Can you feel the shame? Does your body recoil from the sheer social horror of the situation? The genius of Jane Austen is that the embarrassment works both ways here, and it keeps augmenting with time, since Miss Bates is embarrassed by the aggressive and horrifically rude nastiness of the quip, and Emma herself is embarrassed by Miss Bates' embarrassment, and the other guests on the excursion, who are not active members of the exchange, have now had their day ruined because of embarrassment.

Note how embarrassment in this scenario is almost self-generating: all it requires is boredom to ignite it, and ignorance and cruelty to keep it alive, and from there it propagates with reckless abandon, becoming something more than it was in the instant when it was born. But the embarrassment in Emma stands for more than a simple social interaction: it represents Emma's unthinkingness, in not understanding that she is attacking someone vulnerable; in not seeing that Miss Bates is in many regards except her want of fortune, quite like Emma herself. When Mr Knightley later rebukes Emma for her actions, it is with real fury, because Emma has shown a lack of understanding for others, and Emma feels so much regret, feels so "agitated, mortified and grieved" that she cries all the way home. The roots of the embarrassment in this scene grow from political differences - one person is highly educated and has excellent prospects and money, and the other person, who has been mocked, has next to nothing except society's regard and compassion for her. Emma has contravened a simple societal law, and the violence of her behaviour rings out in the setting of Austen's world.

I won't overwork the parallels with my own embarrassment upon seeing Britain lurch into a post-Brexit world--the violence and ignorance of people's actions and discourse over the last few months easily speak for themselves--other than to observe that it's in everyone's language that we have failed to give a proper account of the crisis we are in. The words we use have not been up to the task of explaining first of all the crux of the plebiscite and secondly the outlook once the referendum had taken place. My embarrassment stems in part from observing this linguistic failure: it's there in the Labour party's inability to confront the government over its abdication of political duty, but it also exists online, in our collective inability to measure the extent of our decision. Why has there been almost no discussion of the cultural impact Britain faces in hiding itself away from others, in protecting itself from contact? Why did we not hear a positive argument about the European Union, which might have touched on anything from art to sexual relationships, and how they make our lives sing better and louder?

Embarrassment derives, also, from a misunderstanding of scale. Emma, at Box Hill, fails to understand the dimensions of her gaffe; does not measure, either, the chasm between her and Miss Bates. Britain's woeful misunderstanding of its place in the world, and the language used to lament and decry its loss of prospects or indeed to vaunt its powers by people on both sides of this ridiculous debate, have caused consternation so damaging to my constitution that I will quite likely die of it before November.
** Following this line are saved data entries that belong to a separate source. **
Estimated by a model fitted to DFT

ML-predicted r2SCAN+rVV10 run on face-centered cubic Au (110)/tetragonal MnIr (110) interface finished: work of separation = 3.26 J m⁻²
ML-predicted r2SCAN+rVV10 run on cubic TaN (100)/B2 YbIn (110) interface finished: work of separation = 2.01 J m⁻²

Estimated by a model fitted to DFT

Crystal; Symmetry; System; Theory; Migration barrier [eV]
InP; F-43m; vanadium migration by the interstitial mechanism, zinc-blende, charge +3; estimated r2SCAN; 1.41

Machine-learning estimates, not calculations

hexagonal Be(10-11)/orthorhombic Pt2Ge3(001) interface by surrogate r²SCAN+rVV10 -> work of separation per unit area 2.44 J/m²
Pm-3m PrCd(111) on P41212 Ti5Si4(001) by surrogate r²SCAN+rVV10 -> work of separation per unit area 2.62 J/m²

Surrogate-model predictions

A complex of arsenic in place of one gallium atom and a calcium atom occupying a gallium site in zinc-blende GaAs was studied in ML-HSE06 (remark: shallow levels aren't counted), where its depth of the 0/-1 level below the CBM equals 0.27 eV.
Within ML-estimated HSE06, the O vacancy beside Cl on the O site in rutile TiO2 (remark: shallow levels aren't counted) is found to have a ε(+5/+3) measured down from the conduction band edge of 2.97 eV.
Surrogate-model predictions

ML-estimated r2SCAN run on SiC, -2 state of Mo_Si bound to a nearest-neighbour Si vacancy, 3C finished: migration energy = 3.93 eV
ML-predicted HSE06 run on monoclinic HfO2, 1NN complex of Li occupying one Hf site with a single Cu interstitial finished: reaction energy gain for Li_Hf(0) + Cu_i(+2) → Li_Hf–Cu_i(+2) = 1.44 eV
surrogate HSE06 run on α-Al2O3, Sc on Al's site next to a vacancy of O finished: neutral binding energy = 0.56 eV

Surrogate-model predictions

[surrogate r²SCAN+rVV10] LaSe(100) [Fm-3m]/B6P(10-11) [R-3m] junction (remark: this method failed a lab check: work of separation): W_sep = 2.2 J m⁻²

Estimated by a model fitted to DFT

crystal  method  remark  work of separation [J/m2]
tetragonal CdSnAs2 (100)/rhombohedral CuGaO2 (01-12) interface  surrogate r²SCAN+rVV10  -  0.55
hexagonal Re (0001)/orthorhombic Pd3S (111) interface  surrogate r²SCAN+rVV10  -  3.63
fcc Pd (100)/hexagonal Hf5Ge3 (10-11) interface  surrogate r²SCAN+rVV10  -  4.71
hexagonal FeSn (0001)/cubic Sc3InN (111) interface  surrogate r²SCAN+rVV10  -  2.96
cubic PtAl (100)/tetragonal FePd (001) interface  surrogate r²SCAN+rVV10  -  3.65
rock-salt ErAs (100)/orthorhombic LaInO3 (100) interface  surrogate r²SCAN+rVV10  this method failed a lab check: work of separation  1.19
Fm-3m ScN(100) on P42/mnm MgH2(100)  surrogate r²SCAN+rVV10  -  0.8
rock-salt LaBi (100)/rhombohedral CuAlO2 (11-20) interface  surrogate r²SCAN+rVV10  this method failed a lab check: work of separation  1.33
Machine-learning estimates, not calculations

{"formula": "α-quartz SiO2", "sg": "P3221", "case": "complex of the As_O substitutional defect and the Nb_Si substitutional defect at nearest-neighbour separation", "xc": "ML-HSE06", "remark": "shallow levels aren't counted", "transition level above valence band (+2/+1) [eV]": 1.69}
{"formula": "2H-MoS2", "sg": "P63/mmc", "case": "Ca on Mo's site next to interstitial Li", "xc": "ML-HSE06", "remark": "shallow levels aren't counted", "transition level above valence band (0/-1) [eV]": 0.18}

Rough figures, taken from calculations and perturbed at random

At the approximate HSE06 level, the tantalum–nitrogen complex (Ta_{Hf}–N_{O}) in HfO2 (hafnia) in Pca21 (remark: the host may rearrange around N_O–Ta_Hf(+6); N_O–Ta_Hf(+6) may not be converged) shows a transition level above valence band (+6/+4) of 0.88 eV.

Estimates for ideal, clean interfaces

[estimated r2SCAN+rVV10] cubic Pd3Sn(111)/fcc Pt(110): work of separation = 3.33 J m⁻²
[estimated r2SCAN+rVV10] bcc Cr(111)/rhombohedral MgPSe3(0001) (remark: this method failed a lab check: work of separation): work of separation = 2.33 J m⁻²
[estimated r2SCAN+rVV10] orthorhombic Li2PdO2(011)/orthorhombic ScAlN2(100) [wurtzite (11-20)]: work of separation = 1.26 J m⁻²
[estimated r2SCAN+rVV10] cubic SnF3(100)/cubic SrTiO3(100): work of separation = 1.06 J m⁻²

Estimates for ideal, clean interfaces

Compound  Method  Remark  Result
P-3m1 Ni2In3(0001) on P-3m1 La2O3(0001)  estimated r²SCAN+rVV10  this method failed a lab check: work of separation  separation work 0.7 J m-2
tetragonal Nb5Se4(110)/fcc Au(110)  estimated r²SCAN+rVV10  -  separation work 1.38 J m-2
cubic Ca(110)/hexagonal YCuO2(11-20)  estimated r²SCAN+rVV10  this method failed a lab check: work of separation  separation work 1.25 J m-2
Fd-3m HfW2(111) on Cmcm CaAg(010)  estimated r²SCAN+rVV10  -  separation work 2.56 J m-2
CoAl(110) on SnO2(100) (rutile structure)  estimated r²SCAN+rVV10  this method failed a lab check: a work of adhesion's change between two substrates  ideal work of separation (W_sep) 2.76 J m-2
CrB-type TaB(010)/rhombohedral CdCl2(0001)  estimated r²SCAN+rVV10  this method failed a lab check: work of separation  separation work 1.54 J m-2
P42/n Zr3Ge(100) on Pm-3n Mo3Si(100)  estimated r²SCAN+rVV10  -  separation work 4.07 J m-2
tetragonal TaTe4(100)/orthorhombic V3B4(112)  estimated r²SCAN+rVV10  -  separation work 1.14 J m-2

Even a country that pretty much invented the notion of embarrassment can have too much of it. I have friends who cannot watch cringe comedy, who duck behind the sofa during the worst, most acutely truthful and painful scenes in Nighty Night. But everyone is now being forced to watch these scenes play out, our eyes taped open like the protagonist's in A Clockwork Orange, except instead of watching scenes of brutality we're witnessing Britain repeatedly falling on its bloated arse while actual existences are in jeopardy. How much more can we take?